The tyranny of possibility
Paul Waterson, the protagonist in travel writer and author Justin Fox's first novel, Whoever Fears The Sea, is, like Fox, an excellent researcher, a big fan of Africa's East Coast, and a South African.
Justin Fox
How autobiographical is the character, given that Waterson’s undesirable traits – he can be shallow and selfish, for a start – can be explained away as fiction?
“I started off writing a travel book,” says Fox.
“The bare bones of this project was a travel framework, but the novel ended up taking 12 years to write. Paul and I are very similar. We both love the sea and travelling in general, and we’re both writers. But I went into fantasy in order to make the story exciting by adding guns and sex.
“Paul is more adventurous than I am. I’m quite a nervous traveller. I’m always watching my back. He’s laid-back, where I want everything to run on time.”
Fox had to do a great deal of research for a book about a man doing a great deal of research for a documentary. Are there two stories in one here?
“Parts of the story are very close to truth,” he says.
“In 1996, I was asked by a film company to research a documentary called Winds Of Change. We were going to sail a dhow from Arabia to Mozambique.
“I spent three months in the Wits library, and ended up with a big box full of notes. The fiction part of Whoever Fears The Sea was much more difficult. In that situation, there is the tyranny of possibility: Paul can do anything, and for a meticulous writer like me, that’s terrifying.”
Waterson, whatever his faults, tries to see both sides of the story when it comes to the anti-American feeling in Kenya (the story is set shortly after 9/11) as well as the annoying behaviour exhibited by his fellow tourists.
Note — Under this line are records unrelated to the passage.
Calculations on a niobium substitutional on silicon in 4H-SiC (P6₃mc) (4H, Si(k) site, q = +1, free-carrier scattering neglected, directionally averaged) with PBEsol (partly with r²SCAN force constants) + T-matrix and Boltzmann transport (remark: the same calculation in r2SCAN missed its lab check on dopants that give free carriers; the defect's scattering is probably a little low; rough, as it's largely extrapolated to long waves; from a small supercell, whose images affect the defect strongly) yield a κ_ph (T = 300 K, n_def = 1 × 10²¹ cm⁻³) of 58.4 W/mK.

DFT results

Calculations on HgZn2S2Te [P3m1] with r2SCAN meta-GGA yield a calculated largest spacing between adjacent energy levels near the Fermi level of 0.255 eV and a calculated E_LUMO − E_HOMO of 0.255 eV.

Calculations on Sc4CdZnO8 [F-43m, No. 216] with HSE06 hybrid DFT yield a calculated largest spacing between adjacent energy levels near the Fermi level of 4.791 eV and a calculated E_LUMO − E_HOMO of 4.791 eV.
a-SiO2 (free OH termination) + 0.7 HCl(ads)/nm² in a rearranged geometry, 1.45 nm² cell | r2SCAN+rVV10 (remark: a rebuilt layer, which a real surface needn't reach; one patch of a glass that a learned potential made) | vacuum level offset between the modified and unmodified surfaces (modified minus unmodified), referenced to the bulk-like region of the slab: 0.24 eV
bare m-HfO2(001) in a rearranged geometry after 1:2 exchange of oxygen for bromine at 5.7 O sites/nm², 1.05 nm² cell | RPBE//r2SCAN+rVV10 (remark: a rebuilt layer, which a real surface needn't reach) | vacuum level offset between the modified and unmodified surfaces (modified minus unmodified), referenced to the bulk-like region of the slab: 0.53 eV
(2×1)-reconstructed Si(100) carrying one H on every dimer atom and 1.7 adsorbed HCl/nm², 1.18 nm² cell | RPBE//r2SCAN+rVV10 (remark: a rebuilt layer, which a real surface needn't reach; r2SCAN+rVV10 missed its lab check on level shifts) | vacuum level offset between the modified and unmodified surfaces (modified minus unmodified), referenced to the bulk-like region of the slab: 0.36 eV
β-Si3N4(0001) with 6.0 F and 6.0 NH per nm², after replacing 2.0 N per nm² by 3 F each, 1.50 nm² cell | r2SCAN+rVV10 (remark: a rebuilt layer, which a real surface needn't reach) | vacuum level offset between the modified and unmodified surfaces (modified minus unmodified), referenced to the bulk-like region of the slab: 0.56 eV
Cl-covered AlN(10-10) at a coverage of 6.5 Cl atoms/nm², starting from the clean surface, 0.93 nm² cell | HSE06//r2SCAN+rVV10 (remark: a rebuilt layer, which a real surface needn't reach) | vacuum level offset between the modified and unmodified surfaces (modified minus unmodified), referenced to the bulk-like region of the slab: 1.76 eV
amorphous Al2O3 with F (rearranged, 2.7 O replaced per nm², 2 F added per O removed), 1.11 nm² cell | rev-vdW-DF2//r2SCAN+rVV10 (remark: one patch of a glass that a learned potential made) | vacuum level offset between the modified and unmodified surfaces (modified minus unmodified), referenced to the bulk-like region of the slab: 0.24 eV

Does that constitute a challenge to readers to consider a similar perspective?
“Yes,” confirms Fox.
“The challenge was first and foremost to me to be open-minded; I often find myself not being particularly good in that regard. I found going into Muslim Africa around the time of the September 11 bombings very nerve-wracking. I worried about it until I started to immerse myself in the culture there – getting to know people; going into mosques; having things explained to me.
“I found there to be a very gentle, benign aspect to Islam in those instances. It was all about peace and forgiveness – the opposite of the sort of Christianity many of the colonial powers had introduced.
“Paul has some experience of the piracy for which East Africa is becoming infamous. Setting the story at the time I did was important. Until then, the pirates had, in some ways, the moral high ground. After that, on balance, with the War on Terror and all that, the Americans could be seen as the bad guys.”
Waterson is singled out in Kenya and Somalia because of his skin colour and stereotypes about what South Africans are like and what they believe. That’s a racist concept. Waterson is angry about it, but responds by gravitating towards fellow (white) foreigners.
“It’s reality,” shrugs Fox.
“White South African travellers in Africa naturally gravitate towards tourists. Paul sees a strong distinction between himself and Americans, but the Africans he’s working among don’t. It’s an attitude that’s been around for 500 years – since Vasco de Gama stepped ashore.”